[pheo]

Woah.

I think that many "servers" today aren't going to benefit though from the level of optimization that you're talking about. Network bandwidth is at least an order of magnitude slower than memory and PCI throughput. For all but the most heavyweight computational tasks (ie. gaming, finance, scientific computing, etc.) this kind of multiplexing optimization is very helpful. If you're needing to get that kind of performance, you would userspace map off the NIC.

With how fast modern processors (CPUs and GPUs) are, whats much more important nowadays is not stalling on the flow from the NIC. The solution of the original author seems to me like a very simple fix for the old naive paradigm of state machine switching off from a single thread.
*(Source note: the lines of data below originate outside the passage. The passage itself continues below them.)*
r²SCAN gives monoclinic ordered Ga0.25Sc0.5In0.25N (No. 10) an atomic volume of 11.3 Å^3/atom.
PET-MAD-S 1.6 (machine-learned potential) gives orthorhombic Pt10PbGe (No. 47) (on the lattice of Pt10SnPb) an incompressibility of 176 GPa.
r²SCAN predicts that orthorhombic TaRu3 (No. 25) (on the lattice of CrRu3) has a DOS near E_F (about ±0.2 eV) of 0.923 states/eV per atom and a Fermi-surface average of v_F of 4.155 10⁵ m/s.
HSE06+D3(BJ) gives trigonal La2SiBr2 (No. 164) a theoretical electronic band gap of 0.55 eV.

We ran r²SCAN on Ti2Co2Ir2ZnAl (P-4m2) and found that its volume is 13 Å³ per atom. We ran r2SCAN+rVV10 on InCl5 (P2/m) and found that its volume is 27 Å³ per atom. When K4Os2O9 (C2) is calculated with r²SCAN, the volume is 17 Å³ per atom. When C13H13Cl4N2OSb (P-1) is calculated with r2SCAN+rVV10, the volume is 12 Å³ per atom. We ran r2SCAN+U+rVV10 on CsBiVCl6 (P312) and found that its volume is 34 Å³ per atom. We ran r²SCAN on Na2Sn(PO4)2 (P-3) and found that its volume is 13 Å³ per atom. We ran r²SCAN on CaYAu2 (P4/mmm) and found that its volume is 23 Å³ per atom. When Ra2NpPuO6 (Fm-3m) is calculated with r²SCAN, the volume is 18 Å³ per atom.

With r2SCAN+rVV10 on rescaled rev-vdW-DF2 geometries, we obtain for Ni in place of one Si atom 1.5 Å below the Si-terminated IrSi(011) surface (axes b < a < c) (remark: the same calculation in rev-vdW-DF2 missed its lab check on pure metals) a substitution energy (Ni taken from ferromagnetic solid Ni, Si returned to solid Si) of 2.58 eV and a segregation energy (from the like site 4.5 Å deep, negative if this site is favored) of -0.35 eV.
With scalar-relativistic Hartree-Fock, we obtain for an isolated system of one neutral carbon atom and one neutral yttrium atom (lowest electronic state found, head-on collision, by centre-of-mass energy) (remark: not checked against measurements) a distance of closest approach (at 3 eV) of 1.480 Å, a distance of closest approach (at 10 eV) of 1.271 Å, a distance of closest approach (at 30 eV) of 1.058 Å, a distance of closest approach (at 100 eV) of 0.823 Å, a distance of closest approach (at 300 eV) of 0.605 Å and a distance of closest approach (at 1000 eV) of 0.396 Å.
With r2SCAN+rVV10, we obtain for the band of the O-H stretch of weakly hydrogen-bonded OH bonded to Si (one mode per cell) at the reacting site after the step O-H* + SiH2I2 → O-SiH2I* + HI on amorphous SiO2 surface model (OH coverage = 4.1 nm⁻²) (1.5 nm² cell) (remark: one small patch, and a learned potential made the glass; the product may have lower forms) a mean length of the stretching bonds of 0.969 Å, a Cartesian force constant between the bond's two atoms (along the bond) of 45.5 eV/Å² and a hydrogen-bond length from H to I of 2.71 Å.
Calculations on 6.25 cat.% Y + 3.12 cat.% Ge co-doped tetragonal Hf0.5Zr0.5O2 (P42/nmc) with compensating O vacancies on 1.56% of O sites (stress-free, one quasi-random Zr15Hf14Y2GeO63 cell) with GGA-PBEsol (remark: not checked against measurements) yield a mean optical permittivity of 5.28.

Simulation summary

| formula | system | functional | remark | result |
|---|---|---|---|---|
| interstitial O near the a-HfO2/a-InGaZn4O7 interface | depth of 1.2 Å in amorphous HfO2 from interface 1, 2 O neighbor(s) in charge state +2, 2 Hf and 1 Zn neighbor(s) in charge state -2 | r2SCAN meta-GGA | one site in one model; one charge is only metastable; the glass itself may hold the carrier; the defect moves or rebonds away from this site; its depth differs with its charge; the same calculation in HSE06 missed its lab check | E(+2/0) − EV, with EV of amorphous InGaZn4O7 0.11 eV |
| gaseous TeEtF | name: ethylfluorotellurium | ωB97X-D3(BJ) | - | ZPVE 1.840 eV |
| a Si dangling bond (backed by three N) with As in place of the Si near the interface of SiO2 on Si3N4 | 2.0 Å into the amorphous Si3N4 from interface 1 | HISS | one site in one model; shallow levels aren't counted; the defect moves or rebonds away from this site | equilibrium charge state for EF = E_VBM of a-Si3N4 0.00 e; charge state of lowest formation energy at the conduction band minimum of amorphous Si3N4 -2 e |
| asymmetric 90° grain boundary (0 0 -1)/(2 -1 0) in D022 Al3Ti | - | r2SCAN + Landauer transport | this method missed its lab check on pure metals' clean boundaries | Sharvin-corrected specific resistance 3.06 fΩ m²; average electron reflection coefficient, incident from the (0 0 -1) grain 59.8 %; average electron reflection coefficient, incident from the (2 -1 0) grain 62.1 %; ballistic Landauer conductance per unit area 0.1990 ×10¹⁵ S/m² |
Calculated properties

At the r2SCAN level, Sr2HfZrSb4 (P2/m) shows a ΔH$_f$ of -0.96 eV atom⁻¹.

According to PBEsol, rhombohedral CoLiSi$_2$O$_6$ (#146) (remark: doubtful) has a directionally averaged hole effective mass (harmonic mean) of 4.701 m0.

At the DD-r2SCANH level, C10H4F3NO2S (P21/c) (at 4 GPa) shows a calculated E$_{gap}$ of 4.90 eV.

According to r2SCAN, orthorhombic CoLu (#63) has a unit cell dimension a of 3.971 Å, a b of 9.858 Å, a cell parameter along the c axis of 3.768 Å, a volumetric mass density of 10.53 g/cc, an average nearest-neighbor distance ⟨d$_{NN}$⟩ of 2.507 Å and a minimum Co–neighbor distance d$_{min}$ of 2.195 Å.

At the PET-MAD-S 1.6+D3(BJ) (machine-learned potential) level, In2AlGaSe6 (R3m) (+0.75% uniaxial strain along [11-20]) shows an E$_{strained}$ − E$_{unstrained}$ of 0.334 meV/atom and a uniaxial stress σ (positive in tension) of 0.576 GPa.

According to PBEsol, InLu5N6 (C2/m) has a bulk modulus of 183 GPa.

At the r2SCAN+D3(BJ) level, C10H8N6 (P21/c) (+2.25% shear strain between [100] and [010]) shows an electron effective mass m* of 4.59 m0.

According to SevenNet-0 (machine-learned potential), cubic MoCu$_6$O$_8$ (#200) has a bulk modulus of 123 GPa.

In the lab, unstrained Co (Fm-3m) shows a volume of 11.13 Å³/atom (291 K, diffraction). At the EAM (force field) level, cubic cobalt metal (#225) (-1% [001] uniaxial strain) shows an atomic volume of 11.3 Å3/atom.

At the r2SCAN level, orthorhombic palladium disulfide (#58) (under biaxial strain of +3.6% in the (100) plane) shows a density of states within about 0.2 eV of the Fermi energy of 0.550 states/eV per atom and an average in-plane stress (tensile positive) of 4.205 GPa.

According to Stillinger-Weber (force field), rhombohedral Zn$_2$Hg$_2$CdSe$_5$ (#160) (R3m site ordering, fraction of unlike pairs = 12%) has a polycrystalline shear modulus in the Voigt-Reuss-Hill approximation of 24.23 GPa, a Young's modulus (Voigt–Reuss–Hill average) of 63.80 GPa, a c$_{11}$ of 100.8 GPa, a c$_{12}$ of 44.10 GPa, a c$_{13}$ of 36.80 GPa and a c$_{33}$ of 87.44 GPa.

As measured, W2B (I4/mcm) at ambient pressure has a band gap of 0 eV (a metal, no gap). At the HSE06 level, tetragonal tungsten hemiboride (#140) (at a pressure of 3 GPa) shows a calculated E$_{gap}$ of 0.00 eV.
| Crystal | Space group | Case | Theory | Remark | Result |
|---|---|---|---|---|---|
| Pb2HgS3(100) surface | C2/m, no. 12 | 12.0 Å thick film | LDA | - | calculated band gap 1.04 eV |
| BaPdIn(001) surface | C2/m, no. 12 | 5.7 Å thick film | r2SCAN | - | surface energy per unit area 0.45 J/m^2 |
| Ti5Ni5Ge6 | Pm | neutral Ti-on-Ni antisite (site 4 of 4), 32-atom cell, from the pure elements | PET-OMat-S (machine-learned potential) | - | ΔEf -0.77 eV |
| FeMoO4Cl | P4/nmm, no. 129 | isolated sheet, 1-layer | PBEsol+SOC | not the ground state | largest single-site spin moment (m_max) 3.848 μB; largest orbital moment magnitude on any atom 0.008 μB |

I think you might be (impressively) too close to the metal, and guilty of premature optimization. For example, a simple database application would benefit much more from keeping the slow I/O bottlenecks flowing than from the compute multiplexing.

[derefr]

Ah, true; this whole thing makes very little sense for the general case. Most workloads aren't like this.

The real goal here, in my mind, was to allow people in those particular high-performance domains (gaming especially, though the other ones would probably benefit too) to code at a higher abstraction level.

In my ideal world, a physics engine, for example, would be implemented in code as actors sending messages—with one actor for each physical (e.g. collide-able) object. Not only is that really expensive; the naive approach wouldn't even work! (You need "tick" events spammed to every physics-actor once per frame, which is just absolutely ridiculous.) But then the compiler transparently takes that and spits out something that isn't actor-modelled at all, but rather is a modern-day physics engine doing GPGPU SIMD to arrays of quaternions.

Or, in short: I want to code games in Elixir, without an impedance mismatch in the places where one of my actors' components turns out to need groupwise synchronous shared-memory evaluation rather than piecewise asynchronous reduction-scheduled evaluation. (That sounds like something that should be followed up with "and a pony!", but—given that the Erlang BEAM VM already has the infrastructure of "dirty" schedulers for CPU-bound tasks, and an LLVM IR step in its JIT which could be shunted over to a PTX-ISA target—this actually shouldn't even be that hard an extension to make.)